2.4. Evaluation Metrics

For evaluation, we compare the derived semantic labeling to the ground truth on a per-point basis. The confusion matrix and five commonly used measures are employed. The evaluation metrics are represented by overall accuracy (OA), Kappa coefficient (KA), recall (R), precision (P), and F₁-score. Generally, the number of examples per class is inhomogeneous in the test data, and then OA and KA are used to reflect the overall performance and the degree of consistency. Meanwhile, R represents a measure of completeness or quantity, and P represents a measure of exactness or quality. The F₁-score is a compound metric which combines P and R with equal weights. Appendix C describes the formulas in detail.

3. Experimental Analysis

To evaluate the performance of the proposed LCS-CRF algorithm, experiments with two ALS data sets were performed on a Windows 10 64-bit, Intel Core i7-4790k 4.00GHz processor with 32 GB of RAM, using Python language.

3.1. Study Areas

Two labeled benchmark datasets, Vaihingen Dataset (Figure 7) and GML Dataset A (Figure 8), are employed to evaluate our methodology for ALS data of different characteristics.

_ _ _ _ _ _ _

- **Task details**:
According to the selected passage on evaluation metrics and experimental analysis, which programming language was used for the experiments with the two ALS data sets?

_ _ _ _ _ _ _

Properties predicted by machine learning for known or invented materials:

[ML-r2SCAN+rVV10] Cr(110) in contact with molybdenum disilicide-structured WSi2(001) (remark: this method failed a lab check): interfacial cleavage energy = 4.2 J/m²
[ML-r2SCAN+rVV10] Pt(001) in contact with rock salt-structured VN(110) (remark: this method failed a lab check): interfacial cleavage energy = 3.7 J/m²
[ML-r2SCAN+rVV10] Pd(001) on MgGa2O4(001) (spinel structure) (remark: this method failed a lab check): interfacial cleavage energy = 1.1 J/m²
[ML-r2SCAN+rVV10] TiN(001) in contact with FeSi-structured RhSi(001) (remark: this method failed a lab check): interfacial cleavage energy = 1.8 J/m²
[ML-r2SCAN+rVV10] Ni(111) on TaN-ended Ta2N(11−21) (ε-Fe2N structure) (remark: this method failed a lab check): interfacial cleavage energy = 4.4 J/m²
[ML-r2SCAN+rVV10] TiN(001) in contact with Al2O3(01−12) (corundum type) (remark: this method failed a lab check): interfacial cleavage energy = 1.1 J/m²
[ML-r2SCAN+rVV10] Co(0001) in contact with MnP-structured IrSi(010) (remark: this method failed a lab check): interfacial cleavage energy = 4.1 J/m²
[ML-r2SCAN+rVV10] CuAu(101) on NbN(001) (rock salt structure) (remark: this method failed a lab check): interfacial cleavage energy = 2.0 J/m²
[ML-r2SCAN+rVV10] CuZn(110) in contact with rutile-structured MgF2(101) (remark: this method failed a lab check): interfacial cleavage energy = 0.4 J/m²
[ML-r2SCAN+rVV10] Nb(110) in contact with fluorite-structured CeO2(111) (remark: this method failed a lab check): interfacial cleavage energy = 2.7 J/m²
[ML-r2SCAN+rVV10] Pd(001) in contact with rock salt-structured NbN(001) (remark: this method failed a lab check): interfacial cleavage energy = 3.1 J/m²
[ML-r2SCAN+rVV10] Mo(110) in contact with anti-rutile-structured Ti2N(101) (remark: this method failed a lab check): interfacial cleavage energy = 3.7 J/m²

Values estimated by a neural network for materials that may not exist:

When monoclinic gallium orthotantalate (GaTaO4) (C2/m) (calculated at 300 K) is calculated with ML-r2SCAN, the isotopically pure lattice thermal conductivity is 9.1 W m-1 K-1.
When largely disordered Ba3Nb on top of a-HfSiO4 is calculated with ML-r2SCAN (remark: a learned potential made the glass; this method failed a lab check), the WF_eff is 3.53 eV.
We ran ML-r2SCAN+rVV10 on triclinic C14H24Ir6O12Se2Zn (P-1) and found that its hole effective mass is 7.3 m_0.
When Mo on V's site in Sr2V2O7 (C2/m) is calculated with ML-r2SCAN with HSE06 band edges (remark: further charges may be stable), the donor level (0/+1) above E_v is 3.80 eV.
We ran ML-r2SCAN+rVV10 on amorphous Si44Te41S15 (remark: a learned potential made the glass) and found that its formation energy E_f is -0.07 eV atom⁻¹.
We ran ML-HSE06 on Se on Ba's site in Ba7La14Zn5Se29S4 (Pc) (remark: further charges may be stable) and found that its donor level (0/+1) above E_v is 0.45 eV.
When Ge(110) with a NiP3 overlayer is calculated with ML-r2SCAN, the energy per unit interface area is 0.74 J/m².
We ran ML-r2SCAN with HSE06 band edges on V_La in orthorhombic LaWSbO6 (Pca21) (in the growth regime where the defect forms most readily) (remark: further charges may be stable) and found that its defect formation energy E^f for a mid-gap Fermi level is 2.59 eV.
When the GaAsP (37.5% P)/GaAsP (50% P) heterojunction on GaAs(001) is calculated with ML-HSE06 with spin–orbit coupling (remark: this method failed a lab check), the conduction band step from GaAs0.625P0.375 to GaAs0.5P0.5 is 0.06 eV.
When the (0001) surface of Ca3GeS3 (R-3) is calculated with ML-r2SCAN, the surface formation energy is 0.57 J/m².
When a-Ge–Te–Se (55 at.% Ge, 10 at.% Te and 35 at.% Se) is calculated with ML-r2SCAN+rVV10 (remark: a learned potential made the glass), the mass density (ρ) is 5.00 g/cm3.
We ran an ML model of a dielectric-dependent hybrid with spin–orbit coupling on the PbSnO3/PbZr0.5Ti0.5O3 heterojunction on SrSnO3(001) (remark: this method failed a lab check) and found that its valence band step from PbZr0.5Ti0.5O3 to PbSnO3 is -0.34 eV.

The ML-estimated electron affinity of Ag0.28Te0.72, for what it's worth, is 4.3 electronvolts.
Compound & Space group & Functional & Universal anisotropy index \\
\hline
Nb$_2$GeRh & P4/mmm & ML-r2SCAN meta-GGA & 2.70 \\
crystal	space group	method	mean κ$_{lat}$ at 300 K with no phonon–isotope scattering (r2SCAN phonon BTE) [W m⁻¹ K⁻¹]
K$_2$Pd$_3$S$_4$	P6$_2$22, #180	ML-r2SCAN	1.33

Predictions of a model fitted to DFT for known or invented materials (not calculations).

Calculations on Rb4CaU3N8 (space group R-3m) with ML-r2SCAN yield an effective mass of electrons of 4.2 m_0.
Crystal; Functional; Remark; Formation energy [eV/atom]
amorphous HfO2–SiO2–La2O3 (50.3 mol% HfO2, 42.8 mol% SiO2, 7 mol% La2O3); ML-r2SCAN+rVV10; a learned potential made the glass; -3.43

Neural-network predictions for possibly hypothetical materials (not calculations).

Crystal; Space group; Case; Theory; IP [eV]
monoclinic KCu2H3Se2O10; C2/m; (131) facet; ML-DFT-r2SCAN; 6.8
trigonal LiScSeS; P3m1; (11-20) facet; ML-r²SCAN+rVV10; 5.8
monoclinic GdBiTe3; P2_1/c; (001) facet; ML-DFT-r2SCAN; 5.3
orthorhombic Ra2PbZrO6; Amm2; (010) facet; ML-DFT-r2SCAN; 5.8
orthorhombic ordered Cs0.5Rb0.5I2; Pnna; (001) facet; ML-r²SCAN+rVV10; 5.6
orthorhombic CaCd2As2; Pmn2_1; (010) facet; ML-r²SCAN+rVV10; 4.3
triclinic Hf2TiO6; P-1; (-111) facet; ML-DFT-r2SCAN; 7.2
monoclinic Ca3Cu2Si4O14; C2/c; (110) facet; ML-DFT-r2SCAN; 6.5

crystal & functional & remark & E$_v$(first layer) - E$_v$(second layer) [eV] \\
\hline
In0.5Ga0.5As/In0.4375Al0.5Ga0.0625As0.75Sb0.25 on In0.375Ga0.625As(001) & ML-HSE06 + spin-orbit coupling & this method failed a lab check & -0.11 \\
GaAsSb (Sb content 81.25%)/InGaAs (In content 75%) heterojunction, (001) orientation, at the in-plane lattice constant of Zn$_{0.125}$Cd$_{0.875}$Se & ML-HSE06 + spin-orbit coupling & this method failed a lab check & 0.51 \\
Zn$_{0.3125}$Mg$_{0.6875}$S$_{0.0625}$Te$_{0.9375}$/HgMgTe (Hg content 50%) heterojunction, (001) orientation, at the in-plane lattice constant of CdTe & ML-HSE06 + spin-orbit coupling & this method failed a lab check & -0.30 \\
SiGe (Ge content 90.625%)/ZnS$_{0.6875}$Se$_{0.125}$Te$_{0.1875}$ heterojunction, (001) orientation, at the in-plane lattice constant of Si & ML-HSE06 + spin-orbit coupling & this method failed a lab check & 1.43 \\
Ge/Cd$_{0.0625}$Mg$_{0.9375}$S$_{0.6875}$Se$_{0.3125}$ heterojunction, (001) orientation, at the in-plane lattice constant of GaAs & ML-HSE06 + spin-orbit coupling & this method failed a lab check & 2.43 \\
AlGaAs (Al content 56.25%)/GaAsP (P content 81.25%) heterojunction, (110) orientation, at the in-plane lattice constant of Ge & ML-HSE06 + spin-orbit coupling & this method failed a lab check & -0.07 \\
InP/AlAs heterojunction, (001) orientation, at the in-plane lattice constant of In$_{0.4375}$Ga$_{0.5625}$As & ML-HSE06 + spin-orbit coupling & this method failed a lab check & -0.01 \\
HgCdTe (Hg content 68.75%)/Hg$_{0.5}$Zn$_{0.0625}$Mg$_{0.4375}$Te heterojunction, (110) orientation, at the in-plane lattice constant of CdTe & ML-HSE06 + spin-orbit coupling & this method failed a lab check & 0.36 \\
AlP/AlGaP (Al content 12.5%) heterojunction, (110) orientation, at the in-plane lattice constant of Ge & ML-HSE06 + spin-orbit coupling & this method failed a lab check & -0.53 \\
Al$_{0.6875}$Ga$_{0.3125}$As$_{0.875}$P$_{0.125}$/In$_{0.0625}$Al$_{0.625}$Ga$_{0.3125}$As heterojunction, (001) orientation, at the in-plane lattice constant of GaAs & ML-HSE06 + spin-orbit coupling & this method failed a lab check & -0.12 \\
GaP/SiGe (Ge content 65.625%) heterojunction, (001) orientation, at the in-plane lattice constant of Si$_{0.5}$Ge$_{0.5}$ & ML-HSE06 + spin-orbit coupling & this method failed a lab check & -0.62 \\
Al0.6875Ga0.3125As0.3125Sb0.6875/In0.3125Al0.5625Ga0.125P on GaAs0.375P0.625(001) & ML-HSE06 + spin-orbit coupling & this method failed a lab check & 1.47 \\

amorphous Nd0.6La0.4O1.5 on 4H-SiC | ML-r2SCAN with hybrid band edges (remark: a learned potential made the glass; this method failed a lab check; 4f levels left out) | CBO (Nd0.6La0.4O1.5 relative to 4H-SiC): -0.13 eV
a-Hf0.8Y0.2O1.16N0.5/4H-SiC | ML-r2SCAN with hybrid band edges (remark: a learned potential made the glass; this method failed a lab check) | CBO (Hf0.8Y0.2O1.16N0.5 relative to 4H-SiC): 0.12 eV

_ _ _ _ _ _ _

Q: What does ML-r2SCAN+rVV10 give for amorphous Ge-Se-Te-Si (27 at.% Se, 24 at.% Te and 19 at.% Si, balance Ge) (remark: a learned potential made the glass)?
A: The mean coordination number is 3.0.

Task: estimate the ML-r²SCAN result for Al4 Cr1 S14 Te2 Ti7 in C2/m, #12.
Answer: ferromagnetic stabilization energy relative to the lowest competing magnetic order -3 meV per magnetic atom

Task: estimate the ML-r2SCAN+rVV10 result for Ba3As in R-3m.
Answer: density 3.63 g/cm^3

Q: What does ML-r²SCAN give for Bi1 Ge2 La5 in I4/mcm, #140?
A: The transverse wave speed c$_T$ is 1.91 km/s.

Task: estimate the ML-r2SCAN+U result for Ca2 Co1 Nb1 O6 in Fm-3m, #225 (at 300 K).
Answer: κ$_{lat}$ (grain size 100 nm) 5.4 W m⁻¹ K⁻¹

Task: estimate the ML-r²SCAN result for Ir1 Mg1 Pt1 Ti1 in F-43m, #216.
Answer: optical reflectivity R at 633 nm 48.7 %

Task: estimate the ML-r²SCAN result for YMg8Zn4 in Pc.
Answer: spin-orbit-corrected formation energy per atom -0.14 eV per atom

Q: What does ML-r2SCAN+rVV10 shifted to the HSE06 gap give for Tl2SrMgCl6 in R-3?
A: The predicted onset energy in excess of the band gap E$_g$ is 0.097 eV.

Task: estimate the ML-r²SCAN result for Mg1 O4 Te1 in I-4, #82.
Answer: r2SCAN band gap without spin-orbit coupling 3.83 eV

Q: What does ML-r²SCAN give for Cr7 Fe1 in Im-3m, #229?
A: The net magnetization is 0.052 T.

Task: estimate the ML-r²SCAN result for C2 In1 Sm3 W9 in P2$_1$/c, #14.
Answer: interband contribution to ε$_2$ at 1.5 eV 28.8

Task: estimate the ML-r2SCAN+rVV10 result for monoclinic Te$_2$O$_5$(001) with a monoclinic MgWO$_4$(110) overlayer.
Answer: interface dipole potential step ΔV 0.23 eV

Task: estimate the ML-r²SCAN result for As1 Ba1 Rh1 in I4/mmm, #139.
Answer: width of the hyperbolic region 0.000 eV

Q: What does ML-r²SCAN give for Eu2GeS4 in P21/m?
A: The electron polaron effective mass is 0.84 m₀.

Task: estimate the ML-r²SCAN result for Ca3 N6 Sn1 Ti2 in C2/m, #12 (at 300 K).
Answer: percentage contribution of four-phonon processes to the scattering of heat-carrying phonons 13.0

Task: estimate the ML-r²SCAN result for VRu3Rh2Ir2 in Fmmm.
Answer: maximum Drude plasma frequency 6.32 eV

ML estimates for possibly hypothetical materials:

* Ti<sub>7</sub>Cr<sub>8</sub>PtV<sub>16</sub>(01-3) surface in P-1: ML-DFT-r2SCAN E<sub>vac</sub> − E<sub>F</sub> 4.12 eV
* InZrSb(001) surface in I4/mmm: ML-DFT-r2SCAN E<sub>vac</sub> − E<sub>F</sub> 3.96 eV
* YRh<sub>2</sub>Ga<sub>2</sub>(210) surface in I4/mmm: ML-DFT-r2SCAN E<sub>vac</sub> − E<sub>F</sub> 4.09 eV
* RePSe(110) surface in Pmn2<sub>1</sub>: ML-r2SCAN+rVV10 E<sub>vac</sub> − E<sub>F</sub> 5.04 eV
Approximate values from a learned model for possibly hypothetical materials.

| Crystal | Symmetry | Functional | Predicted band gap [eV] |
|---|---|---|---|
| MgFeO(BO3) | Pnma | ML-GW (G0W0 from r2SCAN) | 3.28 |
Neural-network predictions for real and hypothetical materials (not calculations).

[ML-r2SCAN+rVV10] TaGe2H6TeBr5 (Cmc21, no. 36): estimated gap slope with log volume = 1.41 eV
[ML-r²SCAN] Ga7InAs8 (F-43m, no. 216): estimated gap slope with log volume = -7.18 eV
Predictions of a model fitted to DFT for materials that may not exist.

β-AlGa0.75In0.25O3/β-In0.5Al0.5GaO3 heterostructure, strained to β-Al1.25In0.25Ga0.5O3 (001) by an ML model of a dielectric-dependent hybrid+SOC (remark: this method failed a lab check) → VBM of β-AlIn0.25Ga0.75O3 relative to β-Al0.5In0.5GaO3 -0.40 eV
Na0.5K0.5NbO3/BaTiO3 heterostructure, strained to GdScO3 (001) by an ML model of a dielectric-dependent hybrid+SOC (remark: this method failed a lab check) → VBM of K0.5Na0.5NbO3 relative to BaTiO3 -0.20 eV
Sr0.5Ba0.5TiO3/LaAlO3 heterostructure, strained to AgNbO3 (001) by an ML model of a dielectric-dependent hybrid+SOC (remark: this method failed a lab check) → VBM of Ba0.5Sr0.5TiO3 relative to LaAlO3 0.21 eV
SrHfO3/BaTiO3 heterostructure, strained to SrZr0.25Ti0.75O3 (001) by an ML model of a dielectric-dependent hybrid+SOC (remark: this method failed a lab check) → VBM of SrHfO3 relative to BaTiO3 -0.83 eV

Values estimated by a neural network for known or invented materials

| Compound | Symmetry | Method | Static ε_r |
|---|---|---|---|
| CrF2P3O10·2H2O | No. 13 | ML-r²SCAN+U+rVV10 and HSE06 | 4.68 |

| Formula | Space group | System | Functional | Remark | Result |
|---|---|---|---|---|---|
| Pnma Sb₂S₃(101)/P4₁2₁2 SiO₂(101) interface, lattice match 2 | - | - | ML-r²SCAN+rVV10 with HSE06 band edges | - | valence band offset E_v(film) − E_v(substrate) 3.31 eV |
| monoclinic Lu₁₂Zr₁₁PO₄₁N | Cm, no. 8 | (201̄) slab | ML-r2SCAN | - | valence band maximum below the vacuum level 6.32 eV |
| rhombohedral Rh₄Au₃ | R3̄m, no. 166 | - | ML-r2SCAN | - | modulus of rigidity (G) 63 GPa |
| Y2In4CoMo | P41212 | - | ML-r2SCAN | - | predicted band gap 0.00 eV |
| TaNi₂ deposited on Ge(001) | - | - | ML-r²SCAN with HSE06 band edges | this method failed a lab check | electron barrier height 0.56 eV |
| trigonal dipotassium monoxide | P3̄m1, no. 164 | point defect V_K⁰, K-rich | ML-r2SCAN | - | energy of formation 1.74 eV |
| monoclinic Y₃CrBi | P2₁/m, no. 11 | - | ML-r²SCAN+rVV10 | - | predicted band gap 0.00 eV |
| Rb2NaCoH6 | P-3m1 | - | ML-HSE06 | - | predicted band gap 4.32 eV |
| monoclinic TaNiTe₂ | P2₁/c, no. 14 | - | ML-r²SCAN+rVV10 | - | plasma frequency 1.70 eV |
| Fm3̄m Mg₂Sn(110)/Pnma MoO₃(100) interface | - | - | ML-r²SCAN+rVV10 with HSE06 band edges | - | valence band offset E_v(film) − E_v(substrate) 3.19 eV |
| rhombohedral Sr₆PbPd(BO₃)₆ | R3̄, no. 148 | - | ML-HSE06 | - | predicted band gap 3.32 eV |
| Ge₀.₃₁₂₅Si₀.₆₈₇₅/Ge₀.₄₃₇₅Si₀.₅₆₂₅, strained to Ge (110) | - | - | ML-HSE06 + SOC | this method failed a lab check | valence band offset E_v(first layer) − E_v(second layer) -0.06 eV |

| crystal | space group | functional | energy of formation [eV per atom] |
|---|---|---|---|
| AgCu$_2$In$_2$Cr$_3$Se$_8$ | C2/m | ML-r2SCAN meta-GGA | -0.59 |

_ _ _ _ _ _ _

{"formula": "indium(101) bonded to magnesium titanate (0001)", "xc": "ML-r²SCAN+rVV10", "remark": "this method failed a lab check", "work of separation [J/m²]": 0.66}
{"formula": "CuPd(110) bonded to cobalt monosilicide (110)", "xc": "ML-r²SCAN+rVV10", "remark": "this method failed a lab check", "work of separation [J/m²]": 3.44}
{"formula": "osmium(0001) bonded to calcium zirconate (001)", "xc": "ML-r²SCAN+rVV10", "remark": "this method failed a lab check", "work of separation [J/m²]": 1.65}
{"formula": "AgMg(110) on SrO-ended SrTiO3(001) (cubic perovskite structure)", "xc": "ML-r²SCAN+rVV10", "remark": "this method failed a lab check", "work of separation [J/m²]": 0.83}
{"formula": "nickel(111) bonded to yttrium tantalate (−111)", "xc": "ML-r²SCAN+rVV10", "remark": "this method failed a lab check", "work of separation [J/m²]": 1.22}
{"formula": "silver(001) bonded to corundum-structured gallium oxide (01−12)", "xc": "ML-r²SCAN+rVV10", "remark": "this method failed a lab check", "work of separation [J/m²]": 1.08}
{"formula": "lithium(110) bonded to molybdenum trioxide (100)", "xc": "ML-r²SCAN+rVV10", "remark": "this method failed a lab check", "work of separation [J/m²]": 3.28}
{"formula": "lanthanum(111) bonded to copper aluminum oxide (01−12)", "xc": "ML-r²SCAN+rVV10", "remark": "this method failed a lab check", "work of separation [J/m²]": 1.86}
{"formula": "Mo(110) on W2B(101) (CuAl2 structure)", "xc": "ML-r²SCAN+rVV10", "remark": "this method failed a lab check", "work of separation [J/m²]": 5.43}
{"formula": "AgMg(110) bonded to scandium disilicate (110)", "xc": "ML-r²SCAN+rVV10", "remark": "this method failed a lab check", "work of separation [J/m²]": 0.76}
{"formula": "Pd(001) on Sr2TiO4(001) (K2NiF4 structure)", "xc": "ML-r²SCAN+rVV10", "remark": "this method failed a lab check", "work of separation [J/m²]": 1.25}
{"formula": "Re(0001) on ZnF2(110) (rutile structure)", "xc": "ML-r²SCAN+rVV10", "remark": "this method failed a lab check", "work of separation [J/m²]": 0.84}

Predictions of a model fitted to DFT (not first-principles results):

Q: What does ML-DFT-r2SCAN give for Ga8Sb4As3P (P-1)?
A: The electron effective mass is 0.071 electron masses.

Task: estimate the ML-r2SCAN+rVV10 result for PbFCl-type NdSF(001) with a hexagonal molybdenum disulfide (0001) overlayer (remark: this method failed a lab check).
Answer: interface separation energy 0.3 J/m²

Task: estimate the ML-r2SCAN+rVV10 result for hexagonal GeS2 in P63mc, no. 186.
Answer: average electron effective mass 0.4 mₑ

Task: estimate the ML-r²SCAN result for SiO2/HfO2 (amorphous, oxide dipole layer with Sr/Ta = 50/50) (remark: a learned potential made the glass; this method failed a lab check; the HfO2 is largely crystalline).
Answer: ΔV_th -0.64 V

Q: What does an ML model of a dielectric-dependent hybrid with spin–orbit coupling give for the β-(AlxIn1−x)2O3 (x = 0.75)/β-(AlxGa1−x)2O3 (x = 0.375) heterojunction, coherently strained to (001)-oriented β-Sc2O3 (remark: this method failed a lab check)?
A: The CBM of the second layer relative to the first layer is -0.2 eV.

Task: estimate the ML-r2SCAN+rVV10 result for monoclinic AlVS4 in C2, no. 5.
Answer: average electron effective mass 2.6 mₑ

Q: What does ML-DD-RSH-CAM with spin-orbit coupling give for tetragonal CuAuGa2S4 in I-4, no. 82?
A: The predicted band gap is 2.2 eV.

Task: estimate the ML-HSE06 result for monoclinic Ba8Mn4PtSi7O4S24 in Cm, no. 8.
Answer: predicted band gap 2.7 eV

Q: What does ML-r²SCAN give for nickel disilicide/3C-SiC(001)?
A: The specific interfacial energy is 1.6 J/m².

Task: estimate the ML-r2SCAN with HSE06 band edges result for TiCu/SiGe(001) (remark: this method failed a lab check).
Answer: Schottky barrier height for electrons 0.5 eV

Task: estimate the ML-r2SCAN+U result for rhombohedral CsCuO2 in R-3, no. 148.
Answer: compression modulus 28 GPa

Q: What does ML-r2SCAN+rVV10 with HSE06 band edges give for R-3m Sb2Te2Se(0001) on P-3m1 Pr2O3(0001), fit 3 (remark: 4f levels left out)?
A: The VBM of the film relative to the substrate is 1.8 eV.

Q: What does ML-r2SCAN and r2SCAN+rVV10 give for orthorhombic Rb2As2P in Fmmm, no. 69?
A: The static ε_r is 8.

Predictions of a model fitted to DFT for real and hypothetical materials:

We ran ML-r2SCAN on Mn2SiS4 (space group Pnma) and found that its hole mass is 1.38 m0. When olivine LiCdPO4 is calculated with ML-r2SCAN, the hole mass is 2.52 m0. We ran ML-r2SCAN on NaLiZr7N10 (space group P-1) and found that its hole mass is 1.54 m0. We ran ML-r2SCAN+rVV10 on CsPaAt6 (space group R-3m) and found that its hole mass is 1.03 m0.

_ _ _ _ _ _ _

- **Solution to the problem**:
Python